The Board may direct the parties to participate in a case management meeting by telephone or video conference. This meeting will normally be arranged in consultation with the parties, promptly after the appointment of the member of the Board assigned the complaint, and in any event before the first mediation, med-arb or arbitration date is scheduled.
Such a case management meeting does not preclude a pre-hearing conference pursuant to Section 10 of the Board's Rules being scheduled at a later date.
In order to make better use of public resources, the Board provides to the parties an opportunity to mediate their differences prior to a formal hearing of the matter. The Board's mediation process is designed to assist the parties in reaching a settlement without the expense and delay arising from a full adjudicative hearing.
Where the Board schedules a mediation after receiving a Complaint, in order to facilitate that mediation the Board may request the parties to deliver to the Board and to the other parties, prior to the mediation:
When documents are filed with the Board, they are shared with the other party to the complaint in the normal course. Parties who wish to present documents as part of the evidence to support their case should bring copies to the hearing for the Board and the opposing party.

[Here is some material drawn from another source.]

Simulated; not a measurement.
{"material": "amorphous La₀.₆Hf₀.₄O₁.₇ on Si₃Ge", "family": "amorphous insulators on silicon, germanium and other cubic channels", "design": {"channel": "Si3Ge", "host": "La", "guest": "Hf", "share": 0.4, "nitrogen": 0}, "what": "one periodic stack of amorphous La₀.₆Hf₀.₄O₁.₇ and Si₃Ge(001), with two interfaces", "formula": "Hf16La24Ge24O84Si64", "method": "A stack is periodic, with two abrupt interfaces on Si₃Ge(001), and has no native oxide, interlayer, hydrogen or fixed charge. The insulator has just enough extra anions to take the electrons of the faces' cut bonds. The channel is an unstrained, ordered cell of eight atoms, and not a random alloy. The insulator was melted and quenched between the faces by the learned potential PET-MAD, with every mass set to 25 u, under restraints that keep the channel whole, its back bonds free of anions, the anions apart and the film unpolarised. Then r²SCAN relaxed it for up to about eight steps at one k-point, with the channel's inner planes held, and lined up the two sides by the potentials at their atoms. The insulator's edges are medians over 6 cells of the glass alone, which PET-MAD quenched and r²SCAN relaxed. They are from PBE0 with 1/ε∞ of exact exchange, in one snapshot of PET-MAD's zero-point and 300 K vibrations. The channel's edges are HSE06's at r²SCAN's lattice, with the valence edge raised as spin–orbit coupling raises r²SCAN's. The code is our DFT code, but for the channel's lattice and spin–orbit shift and the glass's ε∞, which are VASP's.", "check_against_measurements": {"summary": "This method failed its check, against internal photoemission from one group on 12 channels and photoemission from seven groups on silicon. Between channels, a change in the insulator's conduction edge over the channel's valence edge was 0.68 eV off (root mean square), where 0.5 was allowed and predicting no change gives 0.70. A change of insulator was 0.69 eV off for electrons, against 0.64, and 0.87 for holes, against 0.92. Without silica, both were about twice as far off as predicting no change. Against internal photoemission, the conduction edges of insulators other than silica lay 0.5 eV too low on silicon, on average, and 0.5 eV too high on germanium. Barriers for holes were 0.7 eV too high on average, and Al₂O₃'s and HfO₂'s on silicon 0.9 to 2.3 eV too high. Nine of the alloy channels weren't compared, SiGe among them. The channel's gap, which the barrier for electrons subtracts, is unchecked, as are the density, the permittivity and the bonds.", "properties": {}}, "caveats": ["The potential feels no long-range field, and it sets where the ions near the interface end up, and so the interface's dipole. Melting eight pairs again in r²SCAN moved their mean barriers by up to 0.7 eV, and the standard errors leave that out.", "A stack has a gap if r²SCAN gives it over 0.3 eV at its one k-point. The others are averaged in, and the mean is unsound if they are the majority.", "By our own rule, a cell is partly crystallised if its cations' strongest Bragg peak is over half a perfect crystal's. Glassy ones have 0.15 to 0.4 of it, and some lie between.", "The hybrid's gaps of these glasses can miss those of real films by about 2 eV either way. Silica's is 9.9 eV against a measured 8.9 (Afanas'ev and Stesmans, 2000)."], "against_photoemission": "This very pair wasn't compared. In the check's AlLaO₃ on Si, the insulator's conduction edge over the channel's valence edge is within 0.1 eV of one group's measured value, and the barrier for holes is 0.36 eV above what follows from that group's gap of the insulator. In the check's LaLuO₃ on Si, the insulator's conduction edge over the channel's valence edge is 0.12 eV below one group's measured value, and the barrier for holes is 0.21 eV above what follows from that group's gap of the insulator. In the check's LaScO₃ on Si, the insulator's conduction edge over the channel's valence edge is 0.18 eV below one group's measured value, and the barrier for holes is within 0.1 eV of what follows from that group's gap of the insulator. This design may miss by another amount.", "this_stack": {"electron_barrier_ev": 2.025, "hole_barrier_ev": 2.729, "r2scan_gap_at_one_k_point_ev": 1.234}, "mean_of_all_stacks": {"electron_barrier_ev": 2.049, "hole_barrier_ev": 2.704, "percent_with_a_gap": 90.0}, "partly_crystallised": false, "strongest_bragg_peak_of_the_cations": 0.287, "mean_atom_of_the_channel_faces": {"bonds_to_insulator_anions": 2.0, "bonds_to_insulator_cations": 0.0, "bonds_along_the_face": 0.0, "share_with_under_four_bonds": 0.0}, "largest_force_left_ev_angstrom": 0.148, "quench_ps": 13.8, "structure_from_learned_potential": {"lattice_angstrom": [[10.99, 0.0, 0.0], [0.0, 10.99, 0.0], [0.0, 0.0, 30.887]], "sites_fractional": [["Si", 0.0242, 0.0124, 0.4421], ["Si", 0.2248, 0.2262, 0.4474], ["Si", 0.0282, 0.5295, 0.4493], ["Si", 0.2588, 0.7157, 0.446], ["Si", 0.5126, 0.0393, 0.4476], ["Si", 0.7363, 0.2294, 0.4449], ["Si", 0.5089, 0.5147, 0.4417], ["Si", 0.7199, 0.7253, 0.4489], ["Ge", 0.1196, 0.375, 0.4041], ["Si", 0.3734, 0.1345, 0.4014], ["Ge", 0.1381, 0.8641, 0.4044], ["Si", 0.3796, 0.6198, 0.3948], ["Ge", 0.6245, 0.3695, 0.4021], ["Si", 0.8777, 0.122, 0.4006], ["Ge", 0.6138, 0.8758, 0.406], ["Si", 0.8767, 0.6303, 0.4056], ["Si", 0.9976, 0.2504, 0.3565], ["Ge", 0.2537, 0.9992, 0.3569], ["Si", 0.0002, 0.751, 0.358], ["Ge", 0.2469, 0.494, 0.3549], ["Si", 0.4978, 0.252, 0.3556], ["Ge", 0.7482, 0.9957, 0.3574], ["Si", 0.5007, 0.753, 0.3553], ["Ge", 0.7543, 0.5014, 0.3578], ["Si", 0.1236, 0.1264, 0.3113], ["Si", 0.3764, 0.3736, 0.3113], ["Si", 0.1236, 0.6264, 0.3113], ["Si", 0.3764, 0.8736, 0.3113], ["Si", 0.6236, 0.1264, 0.3113], ["Si", 0.8764, 0.3736, 0.3113], ["Si", 0.6236, 0.6264, 0.3113], ["Si", 0.8764, 0.8736, 0.3113], ["Si", 0.9986, 0.0014, 0.2678], ["Si", 0.2514, 0.2486, 0.2678], ["Si", 0.9986, 0.5014, 0.2678], ["Si", 0.2514, 0.7486, 0.2678], ["Si", 0.4986, 0.0014, 0.2678], ["Si", 0.7514, 0.2486, 0.2678], ["Si", 0.4986, 0.5014, 0.2678], ["Si", 0.7514, 0.7486, 0.2678], ["Ge", 0.1236, 0.3736, 0.2234], ["Si", 0.3764, 0.1264, 0.2234], ["Ge", 0.1236, 0.8736, 0.2234], ["Si", 0.3764, 0.6264, 0.2234], ["Ge", 0.6236, 0.3736, 0.2234], ["Si", 0.8764, 0.1264, 0.2234], ["Ge", 0.6236, 0.8736, 0.2234], ["Si", 0.8764, 0.6264, 0.2234], ["Si", 0.9986, 0.2486, 0.1779], ["Ge", 0.2514, 0.0014, 0.1779], ["Si", 0.9986, 0.7486, 0.1779], ["Ge", 0.2514, 0.5014, 0.1779], ["Si", 0.4986, 0.2486, 0.1779], ["Ge", 0.7514, 0.0014, 0.1779], ["Si", 0.4986, 0.7486, 0.1779], ["Ge", 0.7514, 0.5014, 0.1779], ["Si", 0.1236, 0.1264, 0.1334], ["Si", 0.3764, 0.3736, 0.1334], ["Si", 0.1236, 0.6264, 0.1334], ["Si", 0.3764, 0.8736, 0.1334], ["Si", 0.6236, 0.1264, 0.1334], ["Si", 0.8764, 0.3736, 0.1334], ["Si", 0.6236, 0.6264, 0.1334], ["Si", 0.8764, 0.8736, 0.1334], ["Si", 0.0018, 0.9969, 0.09], ["Si", 0.2551, 0.2475, 0.089], ["Si", 0.9982, 0.5012, 0.0891], ["Si", 0.255, 0.7459, 0.0875], ["Si", 0.4992, 0.9986, 0.0907], ["Si", 0.7464, 0.2559, 0.0893], ["Si", 0.4993, 0.5007, 0.0868], ["Si", 0.7587, 0.744, 0.0904], ["Ge", 0.1236, 0.3723, 0.0459], ["Si", 0.3839, 0.1235, 0.0443], ["Ge", 0.1174, 0.8618, 0.0434], ["Si", 0.3826, 0.6269, 0.0396], ["Ge", 0.6174, 0.3703, 0.039], ["Si", 0.879, 0.1312, 0.0504], ["Ge", 0.6219, 0.8623, 0.0494], ["Si", 0.8822, 0.6276, 0.042], ["Si", 0.0142, 0.2295, 0.0034], ["Ge", 0.241, 0.0038, 0.0028], ["Si", 0.0236, 0.723, 0.9929], ["Ge", 0.2374, 0.5052, 0.9974], ["Si", 0.5182, 0.2175, 0.9933], ["Ge", 0.7369, 0.0141, 0.0109], ["Si", 0.5334, 0.7316, 0.9972], ["Ge", 0.742, 0.516, 0.9955], ["O", 0.3957, 0.6762, 0.64], ["O", 0.4803, 0.5713, 0.813], ["O", 0.391, 0.3395, 0.7001], ["O", 0.7615, 0.7686, 0.4971], ["La", 0.3518, 0.9809, 0.7862], ["O", 0.5203, 0.8208, 0.9566], ["La", 0.3727, 0.151, 0.5565], ["Hf", 0.4764, 0.6427, 0.5257], ["O", 0.3632, 0.1858, 0.769], ["O", 0.7929, 0.4976, 0.9415], ["O", 0.6552, 0.3193, 0.8829], ["O", 0.6379, 0.1205, 0.4586], ["O", 0.6049, 0.0128, 0.7481], ["O", 0.0524, 0.1696, 0.5906], ["La", 0.5673, 0.5344, 0.8844], ["O", 0.2342, 0.3849, 0.7753], ["La", 0.7813, 0.8077, 0.9143], ["La", 0.4455, 0.1294, 0.6896], ["O", 0.5325, 0.2604, 0.6352], ["O", 0.1229, 0.1269, 0.9936], ["O", 0.9725, 0.9658, 0.4882], ["O", 0.8881, 0.2608, 0.8561], ["O", 0.7647, 0.4871, 0.8317], ["Hf", 0.2566, 0.505, 0.8847], ["La", 0.4639, 0.4138, 0.7615], ["O", 0.4513, 0.8024, 0.7557], ["O", 0.395, 0.3686, 0.857], ["La", 0.7995, 0.1439, 0.7167], ["Hf", 0.6404, 0.8257, 0.7308], ["La", 0.1659, 0.2193, 0.7257], ["O", 0.1161, 0.1251, 0.4573], ["O", 0.4383, 0.4873, 0.4871], ["O", 0.5909, 0.1355, 0.5637], ["La", 0.9327, 0.1591, 0.531], ["O", 0.3094, 0.9607, 0.7045], ["O", 0.8087, 0.9964, 0.8635], ["La", 0.7914, 0.4914, 0.5377], ["O", 0.0998, 0.5816, 0.8984], ["O", 0.794, 0.2921, 0.4872], ["Hf", 0.5835, 0.699, 0.6287], ["La", 0.1153, 0.5472, 0.7476], ["O", 0.6418, 0.1349, 0.9857], ["O", 0.524, 0.8323, 0.6762], ["O", 0.962, 0.849, 0.6242], ["O", 0.7021, 0.3487, 0.7554], ["O", 0.9287, 0.652, 0.7714], ["O", 0.6081, 0.5811, 0.565], ["O", 0.8998, 0.6969, 0.8614], ["Hf", 0.7388, 0.302, 0.8181], ["O", 0.5924, 0.1861, 0.8195], ["O", 0.6586, 0.7101, 0.8646], ["O", 0.7205, 0.0638, 0.6454], ["O", 0.3513, 0.7416, 0.4854], ["La", 0.99, 0.8473, 0.7448], ["O", 0.2927, 0.8287, 0.8371], ["Hf", 0.2585, 0.2656, 0.8226], ["O", 0.0383, 0.3705, 0.7076], ["La", 0.2087, 0.4575, 0.5353], ["La", 0.094, 0.774, 0.868], ["O", 0.5901, 0.0587, 0.8967], ["O", 0.8321, 0.003, 0.5609], ["O", 0.4784, 0.7924, 0.5658], ["La", 0.1867, 0.1859, 0.9225], ["O", 0.0352, 0.0736, 0.8924], ["O", 0.1951, 0.7763, 0.6498], ["O", 0.459, 0.244, 0.9462], ["La", 0.999, 0.3347, 0.634], ["O", 0.7299, 0.7323, 0.6715], ["O", 0.8047, 0.9168, 0.7087], ["O", 0.8197, 0.132, 0.7917], ["O", 0.9718, 0.2729, 0.9553], ["O", 0.1254, 0.4984, 0.6099], ["O", 0.8042, 0.9729, 0.9611], ["O", 0.6747, 0.6487, 0.7526], ["O", 0.3392, 0.5986, 0.562], ["O", 0.7461, 0.8494, 0.7901], ["O", 0.2777, 0.9884, 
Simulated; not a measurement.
{"formula": "Pb2Ti4O9F2", "space_group": "C2/m", "property": "relaxed structure and formation energy", "method": {"name": "r²SCAN", "program": "dft", "known_error": "On oxides and halides in our tests, it missed measured formation enthalpies by 0.07 eV per atom and volumes by 1% on average. Its competing phases and elements may have used any of our builds. Put on one zero, their energies agreed within 0.13 meV per atom in nine of ten, but about one magnetic run in fifty ended in another state."}, "notes": ["A learned potential took the relaxation's first steps, and DFT finished it. No distortion of lower symmetry was looked for, except any that an order of spins or orbitals brings, so the crystal may be unstable against one.", "The values with spin–orbit coupling rest on a further run, with no atom moved. All the others leave it out. In our tests on four compounds of Pb, formation energies lay 0.12 eV per atom below measured enthalpies on average without the coupling, and 0.03 below with it.", "The hull is built from a list of measured and predicted phases of these elements, in the same method. Most of those were relaxed by a learned potential and then loosely by DFT, which in a few left the potential's cell as it was.", "In our tests the cohesive energies of 22 transition metals missed by 0.4 eV per atom on average, and a compound carries its elements' errors in proportion.", "Without spin–orbit coupling, which lowers free atoms of Tl, Pb, Bi and Po, the cohesive energy is too high.", "A label such as Ti1 counts that element's sites, in the structure's order.", "Our list of phases has no other structure of this formula, so none was compared.", "The gap in r²SCAN is typically 20 to 30% too narrow, by our tests."], "values": {"formation_energy_eV_per_atom": -2.969, "energy_above_hull_meV_per_atom": 0, "cohesive_energy_eV_per_atom": 6.01, "band_gap_eV": 2.73, "gap_is_direct": false, "least_direct_gap_eV": 3.03, "density_g_per_cm3": 6.18, "volume_Å3_per_atom": 12.45, "magnetic_order": "none", "formation_energy_with_spin_orbit_eV_per_atom": -2.927, "band_gap_with_spin_orbit_eV": 2.72, "least_direct_gap_with_spin_orbit_eV": 3.02, "dimensions_of_bonding": 3, "is_polar": false, "nearest_neighbours_Å": {"Ti–O": 1.76, "Ti–F": 2.29, "Pb–F": 2.42}, "neighbours": {"Pb": "3 F (1 at 2.42 and 2 at 2.57 Å) and 4 O (2 at 2.50 and 2 at 2.91 Å) [1 more O at 3.12 Å]", "Ti1": "6 O at 1.91 to 2.00 Å [TiO₆ octahedron, angles 79 to 100°]", "Ti2": "5 O at 1.76 to 2.07 Å and 1 F at 2.29 Å [TiO₅F octahedron, uneven bonds, angles 79 to 100°]", "O1": "2 Ti at 1.86 Å (180° apart)", "O2": "2 Ti at 1.91 and 2.00 Å (101° apart) and 2 Pb at 2.50 Å", "O3": "2 Ti at 1.76 and 1.98 Å (166° apart) and 2 Pb at 2.91 Å", "O4 and O5": "3 Ti at 1.93 to 2.07 Å", "F": "1 Ti at 2.29 Å and 3 Pb (1 at 2.42 and 2 at 2.57 Å)"}, "shortest_distances_of_other_pairs_Å": {"Ti–Ti": 3.01, "Pb–Ti": 3.49, "Pb–Pb": 3.82}, "lowest_mixture_of_other_formulas": [{"formula": "PbTi3O7", "space_group": "P2_1/m", "share_of_atoms": 0.647, "formation_energy_eV_per_atom": -2.979, "structure_is_from": "the Materials Project"}, {"formula": "PbF2", "space_group": "Fm-3m", "share_of_atoms": 0.176, "formation_energy_eV_per_atom": -2.557, "structure_is_from": "the Materials Project"}, {"formula": "TiO2", "space_group": "I4_1/amd", "share_of_atoms": 0.176, "formation_energy_eV_per_atom": -3.326, "structure_is_from": "the Materials Project"}], "energy_above_that_mixture_meV_per_atom": -4}, "measured": ["The measured optical gap is 3 eV, at an unstated temperature, by diffuse reflectance spectroscopy, taken here to be of the form with space group C2/m (Wakayama et al., Journal of Physical Chemistry C, 2018).", "Measured: band gap 3.0 eV (powder, UV-visible diffuse reflectance)."], "structure": {"cell": {"a": 14.771, "b": 3.819, "c": 10.272, "beta": 133.09}, "sites": [["Pb", "4i", 0.4166, 0, 0.1605], ["Ti", "4i", 0.1214, 0, 0.5469], ["Ti", "4i", 0.16, 0, 0.2255], ["O", "2a", 0, 0, 0], ["O", "4i", 0.0617, 0, 0.6632], ["O", "4i", 0.1202, 0, 0.3527], ["O", "4i", 0.3021, 0, 0.758], ["O", "4i", 0.3517, 0, 0.4293], ["F", "4i", 0.2147, 0, 0.064]], "relaxed_in": "r²SCAN", "before_relaxation": {"source": "a calculated one from the Materials Project", "space_group": "C2/m", "cell": {"a": 15.024, "b": 3.843, "c": 10.496, "beta": 133.53}, "sites": [["Pb", "4i", 0.4153, 0, 0.1637], ["Ti", "4i", 0.1214, 0, 0.547], ["Ti", "4i", 0.158, 0, 0.2268], ["O", "2a", 0, 0, 0], ["O", "4i", 0.0628, 0, 0.6616], ["O", "4i", 0.1155, 0, 0.3479], ["O", "4i", 0.3019, 0, 0.7548], ["O", "4i", 0.3517, 0, 0.432], ["F", "4i", 0.2123, 0, 0.0618]]}}, "notes_on_the_results": {"notes": ["Through its 4 O and 3 F, Pb shares faces with 2 Pb, edges with 2 Pb and 2 Ti, and corners with 7 Ti. Through its 6 O, Ti1 shares edges with 2 Pb and 3 Ti, and corners with 2 Pb and 3 Ti (Ti–O–Ti 163 to 166°). Through its 5 O and 1 F, Ti2 shares edges with 2 Ti, and corners with 5 Pb and 4 Ti (Ti–O–Ti 153 to 180°).", "The formation energy is relative to fcc Pb, ω-Ti (lower in r²SCAN than its usual form), O₂ molecules and F₂ molecules.", "The TiO₂ in the mixture lies 14 meV per atom below its usual form, which is in space group P4_2/mnm (COD 9001681).", "The relaxed crystal is itself among the listed phases, one from the Materials Project, and the Materials Project or the COD lists a sample in its space group.", "No moments survive from a start with parallel spins.", "The band gap is indirect, from the zone-boundary point k = (0.5, 0.5, −0.5) to the zone-boundary point k = (0, 0, 0.5). The least direct gap lies at a point near k = (0.29, 0, 0.24). Here k is in the reciprocal axes of the conventional cell."]}, "run_times": {"relaxation_and_ground_state": ["r²SCAN single point, 2 runs (17 atoms): 9 s (30 k-points) and 17 s (48 k-points, spin-polarised) on 4 vCPUs (AMD EPYC).", "r²SCAN single point (17 atoms, 180 k-points): 10 s on 16 vCPUs (AMD EPYC).", "r²SCAN relaxation (17 atoms, 48 k-points, 9 steps): 11 s on 16 vCPUs (AMD EPYC).", "r²SCAN single point with band energies, 2 runs (17 atoms, 48 k-points): 7 s (bands at 57 k-points) and 11 s (bands at 116 k-points) on 16 vCPUs (AMD EPYC).", "r²SCAN single point with band energies (17 atoms, 48 k-points, bands at 20 k-points): 14 s on 4 vCPUs (AMD EPYC).", "r²SCAN+SOC single point with band energies (17 atoms, 30 k-points, bands at 13 k-points): 10 s on 16 vCPUs (AMD EPYC).", "Together these used 16 vCPU-minutes."]}}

In order to be admitted into evidence, the document must be relevant to the issues the Board is deciding. If the other party objects to the presentation of a document as irrelevant or as disclosing information that should be kept confidential, the Board will decide whether the information should be entered into evidence after hearing submissions from the parties.
Whether confidential or not, information and documents presented in evidence must not be used by the parties or their representatives for any purposes other than the resolution of the complaint before the Board. This is sometimes referred to as the implied undertaking rule.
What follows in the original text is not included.